§ Extracted text
== Segment start ==
Nemai Ghosh breathed his last at his Kolkata residence on Wednesday due to cardio respiratory failure, many referred to it as the end of a legend who among other attributes was known as
Satyajit Ray’s Boswell and the only Indian lensman to have photographed director
Michaelangelo Antonioni at work. Ghosh, a Padma Shri recipient, was 86 and is survived by wife Sibani, son Satyaki and daughter Sharmistha.
For someone who had been photographing Ray from 1968 to 1992, it is indeed a miracle of sorts that he never had any formal training in photography. In his own words, Ghosh would often say: “let alone
photography, I didn’t even know how to use a camera before I met Ray”.
== Segment end ==
§ Required work
Decide whether each of these statements agrees with the text on Nemai Ghosh, answering yes or no and quoting the deciding words exactly: 1. Ghosh died in a Kolkata hospital. 2. Ghosh had received the Padma Shri. 3. Ghosh was formally trained in photography.

§ Provided material
== Segment start ==
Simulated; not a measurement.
{"formula": "C15H15ClF3NO3S", "space_group": "P-1", "property": "electric field gradients and quadrupole couplings", "method": {"name": "r²SCAN+rVV10", "program": "dft", "known_error": "In our tests on 74 crystals, 83 quadrupole couplings of various elements lay typically 10% from the measured ones, and within 25% four times in five, though small ones can be far off."}, "notes": ["The gradients are for atoms at rest. Vzz is the tensor's principal value of largest size. A coupling is the size of eQVzz/h, for the isotope's tabulated quadrupole moment Q (Stone, IAEA, INDC(NDS)-0833, 2021). A site's number counts its element's sites in the structure's order.", "Our tests had no ²H, and no ¹⁴N in a molecule. Where water or a CH₃, NH₃ or NH₄ group turns, a measured coupling is an average, and can be far smaller.", "The remaining notes are on the crystal's structure and ground state.", "In a crystal of molecules, the gap in r²SCAN+rVV10 was typically 35 to 45% narrower than by G₀W₀ in our tests."], "caution": "Some of these results are doubtful; see the notes after them.", "structure": {"cell": {"a": 7.769, "b": 8.225, "c": 13.119, "alpha": 83.8, "beta": 85.6, "gamma": 76.92}, "sites": [["C", "2i", 0.0598, 0.1299, 0.2226], ["C", "2i", 0.1316, 0.8796, 0.7789], ["C", "2i", 0.1371, 0.3398, 0.5453], ["C", "2i", 0.1665, 0.0549, 0.7723], ["C", "2i", 0.2126, 0.9516, 0.6799], ["C", "2i", 0.2428, 0.7394, 0.8443], ["C", "2i", 0.2784, 0.2112, 0.8941], ["C", "2i", 0.2593, 0.2529, 0.4787], ["C", "2i", 0.284, 0.5287, 0.2408], ["C", "2i", 0.3032, 0.0904, 0.8311], ["C", "2i", 0.4216, 0.2423, 0.9544], ["C", "2i", 0.3985, 0.8826, 0.6444], ["C", "2i", 0.4021, 0.643, 0.3688], ["C", "2i", 0.4349, 0.2524, 0.5018], ["C", "2i", 0.44, 0.3412, 0.5859], ["H", "2i", -0.0048, 0.3538, 0.5483], ["H", "2i", 0.0491, 0.1548, 0.7636], ["H", "2i", 0.07, 0.248, 0.2503], ["H", "2i", 0.1218, 0.1261, 0.1451], ["H", "2i", 0.1354, 0.0267, 0.2716], ["H", "2i", 0.1218, 0.9925, 0.6186], ["H", "2i", 0.1937, 0.7429, 0.9246], ["H", "2i", 0.1839, 0.4921, 0.2958], ["H", "2i", 0.2276, 0.1898, 0.4171], ["H", "2i", 0.2296, 0.6489, 0.1989], ["H", "2i", 0.2335, 0.6192, 0.82], ["H", "2i", 0.2997, 0.8226, 0.5139], ["H", "2i", 0.3323, 0.4328, 0.1885], ["H", "2i", 0.3815, 0.7453, 0.8396], ["H", "2i", 0.4353, 0.0126, 0.8238], ["O", "2i", 0.252, 0.7163, 0.3957], ["O", "2i", 0.4355, 0.5412, 0.2934], ["O", "2i", 0.4714, 0.128, 0.3062], ["N", "2i", 0.4114, 0.8264, 0.5484], ["S", "2i", 0.2295, 0.4253, 0.6339], ["Cl", "2i", 0.0771, 0.3469, 0.9178], ["F", "2i", 0.3829, 0.2225, 0.0567], ["F", "2i", 0.4466, 0.3995, 0.9342], ["F", "2i", 0.4224, 0.8624, 0.0649]], "relaxed_in": "r²SCAN+rVV10", "starting_structure": "a measured one from the Crystallography Open Database"}, "values": {"sites": {"C1": {"Vzz_1e21_V_per_m2": 0.84, "asymmetry": 0.33}, "C2": {"Vzz_1e21_V_per_m2": 1.71, "asymmetry": 0.56}, "C3": {"Vzz_1e21_V_per_m2": -2.82, "asymmetry": 0.33}, "C4": {"Vzz_1e21_V_per_m2": 2.0, "asymmetry": 0.26}, "C5": {"Vzz_1e21_V_per_m2": 1.91, "asymmetry": 0.66}, "C6": {"Vzz_1e21_V_per_m2": 0.99, "asymmetry": 0.42}, "C7": {"Vzz_1e21_V_per_m2": 3.62, "asymmetry": 0.2}, "C8": {"Vzz_1e21_V_per_m2": 1.72, "asymmetry": 0.69}, "C9": {"Vzz_1e21_V_per_m2": 5.01, "asymmetry": 0.09}, "C10": {"Vzz_1e21_V_per_m2": 3.5, "asymmetry": 0.33}, "C11": {"Vzz_1e21_V_per_m2": -3.83, "asymmetry": 0.06}, "C12": {"Vzz_1e21_V_per_m2": 3.24, "asymmetry": 0.74}, "C13": {"Vzz_1e21_V_per_m2": -2.96, "asymmetry": 0.92}, "C14": {"Vzz_1e21_V_per_m2": -2.46, "asymmetry": 0.44}, "C15": {"Vzz_1e21_V_per_m2": 1.89, "asymmetry": 0.09}, "H1": {"Vzz_1e21_V_per_m2": 2.79, "asymmetry": 0.08, "isotope": "2H", "quadrupole_coupling_size_MHz": 0.193, "highest_NQR_line_MHz": 0.149}, "H2": {"Vzz_1e21_V_per_m2": 2.83, "asymmetry": 0.09, "isotope": "2H", "quadrupole_coupling_size_MHz": 0.196, "highest_NQR_line_MHz": 0.151}, "H3": {"Vzz_1e21_V_per_m2": 2.8, "asymmetry": 0.02, "isotope": "2H", "quadrupole_coupling_size_MHz": 0.194, "highest_NQR_line_MHz": 0.146}, "H4": {"Vzz_1e21_V_per_m2": 2.79, "asymmetry": 0.03, "isotope": "2H", "quadrupole_coupling_size_MHz": 0.193, "highest_NQR_line_MHz": 0.146}, "H5": {"Vzz_1e21_V_per_m2": 2.76, "asymmetry": 0.03, "isotope": "2H", "quadrupole_coupling_size_MHz": 0.191, "highest_NQR_line_MHz": 0.144}, "H6": {"Vzz_1e21_V_per_m2": 2.85, "asymmetry": 0.11, "isotope": "2H", "quadrupole_coupling_size_MHz": 0.197, "highest_NQR_line_MHz": 0.153}, "H7": {"Vzz_1e21_V_per_m2": 2.79, "asymmetry": 0.03, "isotope": "2H", "quadrupole_coupling_size_MHz": 0.193, "highest_NQR_line_MHz": 0.146}, "H8": {"Vzz_1e21_V_per_m2": 2.77, "asymmetry": 0.09, "isotope": "2H", "quadrupole_coupling_size_MHz": 0.192, "highest_NQR_line_MHz": 0.148}, "H9": {"Vzz_1e21_V_per_m2": 2.95, "asymmetry": 0.05, "isotope": "2H", "quadrupole_coupling_size_MHz": 0.204, "highest_NQR_line_MHz": 0.155}, "H10": {"Vzz_1e21_V_per_m2": 2.75, "asymmetry": 0.09, "isotope": "2H", "quadrupole_coupling_size_MHz": 0.19, "highest_NQR_line_MHz": 0.147}, "H11": {"Vzz_1e21_V_per_m2": 2.82, "asymmetry": 0.04, "isotope": "2H", "quadrupole_coupling_size_MHz": 0.195, "highest_NQR_line_MHz": 0.148}, "H12": {"Vzz_1e21_V_per_m2": 3.26, "asymmetry": 0.19, "isotope": "2H", "quadrupole_coupling_size_MHz": 0.226, "highest_NQR_line_MHz": 0.18}, "H13": {"Vzz_1e21_V_per_m2": 2.8, "asymmetry": 0.1, "isotope": "2H", "quadrupole_coupling_size_MHz": 0.193, "highest_NQR_line_MHz": 0.15}, "H14": {"Vzz_1e21_V_per_m2": 2.82, "asymmetry": 0.04, "isotope": "2H", "quadrupole_coupling_size_MHz": 0.195, "highest_NQR_line_MHz": 0.148}, "H15": {"Vzz_1e21_V_per_m2": 2.75, "asymmetry": 0.05, "isotope": "2H", "quadrupole_coupling_size_MHz": 0.19, "highest_NQR_line_MHz": 0.145}, "O1": {"Vzz_1e21_V_per_m2": -13.5, "asymmetry": 0.32, "isotope": "17O", "quadrupole_coupling_size_MHz": 8.34, "highest_NQR_line_MHz": 2.45}, "O2": {"Vzz_1e21_V_per_m2": 15.7, "asymmetry": 0.44, "isotope": "17O", "quadrupole_coupling_size_MHz": 9.72, "highest_NQR_line_MHz": 2.82}, "O3": {"Vzz_1e21_V_per_m2": -15.6, "asymmetry": 0.13, "isotope": "17O", "quadrupole_coupling_size_MHz": 9.63, "highest_NQR_line_MHz": 2.88}, "N": {"Vzz_1e21_V_per_m2": -6.97, "asymmetry": 0.41, "isotope": "14N", "quadrupole_coupling_size_MHz": 3.44, "highest_NQR_line_MHz": 2.93}, "S": {"Vzz_1e21_V_per_m2": 16.6, "asymmetry": 0.58, "isotope": "33S", "quadrupole_coupling_size_MHz": 27.9, "highest_NQR_line_MHz": 14.7}, "Cl": {"Vzz_1e21_V_per_m2": 35.6, "asymmetry": 0.1, "Vzz_axis": "towards a neighbouring C", "isotope": "35Cl", "quadrupole_coupling_size_MHz": 70.2, "highest_NQR_line_MHz": 35.2}, "F1": {"Vzz_1e21_V_per_m2": 27.3, "asymmetry": 0.04}, "F2": {"Vzz_1e21_V_per_m2": 27.4, "asymmetry": 0.05}, "F3": {"Vzz_1e21_V_per_m2": 27.5, "asymmetry": 0.03}}}, "ground_state": {"method": "r²SCAN+rVV10", "program": "dft", "energy_above_hull_meV_per_atom": 281, "magnetic_order": "none"}, "notes_on_the_results": {"notes": ["By Löwdin's projections, Cl's p orbital along the axis of Vzz holds 1.27 electrons, and the two across it 1.93 each on average. These counts move charge from anions to cations, so they compare only between sites with like neighbours, and to about 0.03 electron. In our tests such counts followed large changes of a gradient, but not always those of about 10%.", "Where the asymmetry is near 1, Vzz's sign and axis say little.", "The remaining notes are on the crystal's structure and ground state.", "Its volume ends 11% smaller than in the measured structure from which it began. The calculation leaves out thermal and zero-point expansion."]}, "run_times": {"this_property": ["r²SCAN+rVV10 single point with electric field gradients (78 atoms, 60 k-points): 1.9 min on 16 vCPUs (Intel Xeon).", "r²SCAN+rVV10 single point (78 atoms, 60 k-points): 1.9 min on 16 vCPUs (Intel Xeon).", "Together these used 61 vCPU-minutes."]}}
== Segment end ==
§ Written solution
1. No: "breathed his last at his Kolkata residence"
2. Yes: "Ghosh, a Padma Shri recipient"
3. No: "he never had any formal training in photography"